### PROBLEM TO SOLVE
Working from the top of the records below, reproduce each line exactly, ending once you have written the line containing "0.9871 0.4909 0.2384".

== Segment start ==

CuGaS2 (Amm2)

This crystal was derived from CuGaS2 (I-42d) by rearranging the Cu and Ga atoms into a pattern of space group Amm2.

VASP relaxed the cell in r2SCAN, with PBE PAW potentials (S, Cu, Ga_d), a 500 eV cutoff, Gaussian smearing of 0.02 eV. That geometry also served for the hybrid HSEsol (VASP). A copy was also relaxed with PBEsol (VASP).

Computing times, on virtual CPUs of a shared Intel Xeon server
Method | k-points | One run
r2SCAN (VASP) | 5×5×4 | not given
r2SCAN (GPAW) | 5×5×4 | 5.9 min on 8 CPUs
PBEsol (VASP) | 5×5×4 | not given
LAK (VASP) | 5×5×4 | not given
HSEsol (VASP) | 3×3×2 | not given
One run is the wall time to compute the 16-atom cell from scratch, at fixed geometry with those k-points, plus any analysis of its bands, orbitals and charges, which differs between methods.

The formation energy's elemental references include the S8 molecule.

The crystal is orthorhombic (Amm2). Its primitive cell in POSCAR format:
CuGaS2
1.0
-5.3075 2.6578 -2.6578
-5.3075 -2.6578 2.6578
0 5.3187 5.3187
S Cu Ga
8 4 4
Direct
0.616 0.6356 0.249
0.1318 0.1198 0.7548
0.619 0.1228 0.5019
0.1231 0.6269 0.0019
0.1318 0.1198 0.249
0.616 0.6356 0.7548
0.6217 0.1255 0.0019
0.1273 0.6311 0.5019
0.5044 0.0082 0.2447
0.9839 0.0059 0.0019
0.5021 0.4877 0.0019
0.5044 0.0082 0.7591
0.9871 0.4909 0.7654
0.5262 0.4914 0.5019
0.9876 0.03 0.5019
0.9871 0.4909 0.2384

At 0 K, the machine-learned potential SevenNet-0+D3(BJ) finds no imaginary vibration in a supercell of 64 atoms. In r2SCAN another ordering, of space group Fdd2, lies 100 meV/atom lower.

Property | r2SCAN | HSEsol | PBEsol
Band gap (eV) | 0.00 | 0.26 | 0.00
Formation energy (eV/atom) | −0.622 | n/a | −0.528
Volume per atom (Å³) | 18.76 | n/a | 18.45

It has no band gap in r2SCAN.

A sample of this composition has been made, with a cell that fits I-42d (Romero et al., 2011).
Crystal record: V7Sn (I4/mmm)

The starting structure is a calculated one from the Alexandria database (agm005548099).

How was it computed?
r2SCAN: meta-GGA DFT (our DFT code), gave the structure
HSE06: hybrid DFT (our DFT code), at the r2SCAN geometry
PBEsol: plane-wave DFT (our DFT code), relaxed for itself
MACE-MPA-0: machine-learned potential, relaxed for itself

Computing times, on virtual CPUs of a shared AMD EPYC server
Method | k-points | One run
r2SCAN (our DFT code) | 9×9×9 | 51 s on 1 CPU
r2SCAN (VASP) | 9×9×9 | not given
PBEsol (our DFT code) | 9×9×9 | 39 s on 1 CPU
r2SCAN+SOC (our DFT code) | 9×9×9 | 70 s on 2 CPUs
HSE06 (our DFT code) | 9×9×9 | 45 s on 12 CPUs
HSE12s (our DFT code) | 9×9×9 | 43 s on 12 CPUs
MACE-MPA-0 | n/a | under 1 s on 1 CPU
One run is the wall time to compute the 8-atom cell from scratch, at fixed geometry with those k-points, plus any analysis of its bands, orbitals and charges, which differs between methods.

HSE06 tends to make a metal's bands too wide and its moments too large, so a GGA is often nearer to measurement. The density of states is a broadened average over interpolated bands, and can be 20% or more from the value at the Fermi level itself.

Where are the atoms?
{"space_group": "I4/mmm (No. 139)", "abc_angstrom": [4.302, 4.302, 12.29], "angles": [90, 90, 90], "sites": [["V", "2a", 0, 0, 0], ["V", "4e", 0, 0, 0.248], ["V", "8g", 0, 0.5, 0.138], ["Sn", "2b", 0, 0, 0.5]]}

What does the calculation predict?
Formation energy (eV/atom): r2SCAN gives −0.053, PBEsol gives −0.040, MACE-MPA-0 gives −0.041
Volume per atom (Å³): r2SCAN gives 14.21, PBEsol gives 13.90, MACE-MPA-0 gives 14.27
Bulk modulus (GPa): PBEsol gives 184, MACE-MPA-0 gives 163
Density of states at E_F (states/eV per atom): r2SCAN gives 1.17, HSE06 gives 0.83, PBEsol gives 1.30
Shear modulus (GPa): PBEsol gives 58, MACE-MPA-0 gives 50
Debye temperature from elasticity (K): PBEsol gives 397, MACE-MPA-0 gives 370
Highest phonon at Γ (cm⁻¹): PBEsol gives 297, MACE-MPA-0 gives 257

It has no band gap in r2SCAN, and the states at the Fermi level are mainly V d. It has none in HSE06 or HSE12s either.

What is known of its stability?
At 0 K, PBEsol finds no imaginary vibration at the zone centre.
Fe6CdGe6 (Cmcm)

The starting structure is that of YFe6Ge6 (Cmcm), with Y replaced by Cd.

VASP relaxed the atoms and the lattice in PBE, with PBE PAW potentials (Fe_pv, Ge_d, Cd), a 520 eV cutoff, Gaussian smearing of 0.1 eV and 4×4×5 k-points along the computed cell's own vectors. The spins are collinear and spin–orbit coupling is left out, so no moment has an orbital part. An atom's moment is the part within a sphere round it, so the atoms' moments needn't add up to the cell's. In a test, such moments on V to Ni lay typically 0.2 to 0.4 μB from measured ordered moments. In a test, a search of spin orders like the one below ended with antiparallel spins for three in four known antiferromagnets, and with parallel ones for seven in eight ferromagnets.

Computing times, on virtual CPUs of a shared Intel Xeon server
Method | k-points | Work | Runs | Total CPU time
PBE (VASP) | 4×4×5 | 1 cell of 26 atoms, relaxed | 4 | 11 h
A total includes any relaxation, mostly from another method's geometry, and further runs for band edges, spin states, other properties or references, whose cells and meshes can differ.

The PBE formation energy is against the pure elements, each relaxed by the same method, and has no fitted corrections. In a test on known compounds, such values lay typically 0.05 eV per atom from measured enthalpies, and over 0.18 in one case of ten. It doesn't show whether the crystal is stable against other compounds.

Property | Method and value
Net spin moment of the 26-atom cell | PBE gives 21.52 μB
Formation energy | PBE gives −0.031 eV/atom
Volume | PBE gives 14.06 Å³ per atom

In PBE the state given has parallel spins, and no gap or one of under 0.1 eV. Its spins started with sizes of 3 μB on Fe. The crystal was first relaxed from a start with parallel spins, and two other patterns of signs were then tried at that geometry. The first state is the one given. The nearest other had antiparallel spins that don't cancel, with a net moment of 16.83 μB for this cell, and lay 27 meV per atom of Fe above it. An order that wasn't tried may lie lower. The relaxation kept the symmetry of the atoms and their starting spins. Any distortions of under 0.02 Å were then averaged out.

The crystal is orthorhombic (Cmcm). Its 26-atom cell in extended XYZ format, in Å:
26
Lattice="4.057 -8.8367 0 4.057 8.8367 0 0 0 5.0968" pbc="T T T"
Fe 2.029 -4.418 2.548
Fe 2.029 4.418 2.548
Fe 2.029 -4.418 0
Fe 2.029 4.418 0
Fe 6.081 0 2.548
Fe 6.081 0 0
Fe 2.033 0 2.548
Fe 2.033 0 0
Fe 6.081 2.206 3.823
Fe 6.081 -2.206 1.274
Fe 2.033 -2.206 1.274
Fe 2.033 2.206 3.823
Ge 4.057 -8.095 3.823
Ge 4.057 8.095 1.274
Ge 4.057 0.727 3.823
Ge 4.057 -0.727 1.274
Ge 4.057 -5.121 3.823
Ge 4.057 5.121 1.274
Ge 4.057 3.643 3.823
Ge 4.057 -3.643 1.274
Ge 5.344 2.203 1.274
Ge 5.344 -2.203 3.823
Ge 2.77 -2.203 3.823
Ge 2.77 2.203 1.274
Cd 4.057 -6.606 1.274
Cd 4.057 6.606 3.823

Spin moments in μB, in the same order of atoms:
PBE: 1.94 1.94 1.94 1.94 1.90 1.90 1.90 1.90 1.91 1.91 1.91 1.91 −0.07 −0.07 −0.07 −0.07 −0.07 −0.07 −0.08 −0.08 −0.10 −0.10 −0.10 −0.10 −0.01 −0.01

== Segment end ==

### REPLY
CuGaS2 (Amm2)

This crystal was derived from CuGaS2 (I-42d) by rearranging the Cu and Ga atoms into a pattern of space group Amm2.

VASP relaxed the cell in r2SCAN, with PBE PAW potentials (S, Cu, Ga_d), a 500 eV cutoff, Gaussian smearing of 0.02 eV. That geometry also served for the hybrid HSEsol (VASP). A copy was also relaxed with PBEsol (VASP).

Computing times, on virtual CPUs of a shared Intel Xeon server
Method | k-points | One run
r2SCAN (VASP) | 5×5×4 | not given
r2SCAN (GPAW) | 5×5×4 | 5.9 min on 8 CPUs
PBEsol (VASP) | 5×5×4 | not given
LAK (VASP) | 5×5×4 | not given
HSEsol (VASP) | 3×3×2 | not given
One run is the wall time to compute the 16-atom cell from scratch, at fixed geometry with those k-points, plus any analysis of its bands, orbitals and charges, which differs between methods.

The formation energy's elemental references include the S8 molecule.

The crystal is orthorhombic (Amm2). Its primitive cell in POSCAR format:
CuGaS2
1.0
-5.3075 2.6578 -2.6578
-5.3075 -2.6578 2.6578
0 5.3187 5.3187
S Cu Ga
8 4 4
Direct
0.616 0.6356 0.249
0.1318 0.1198 0.7548
0.619 0.1228 0.5019
0.1231 0.6269 0.0019
0.1318 0.1198 0.249
0.616 0.6356 0.7548
0.6217 0.1255 0.0019
0.1273 0.6311 0.5019
0.5044 0.0082 0.2447
0.9839 0.0059 0.0019
0.5021 0.4877 0.0019
0.5044 0.0082 0.7591
0.9871 0.4909 0.7654
0.5262 0.4914 0.5019
0.9876 0.03 0.5019
0.9871 0.4909 0.2384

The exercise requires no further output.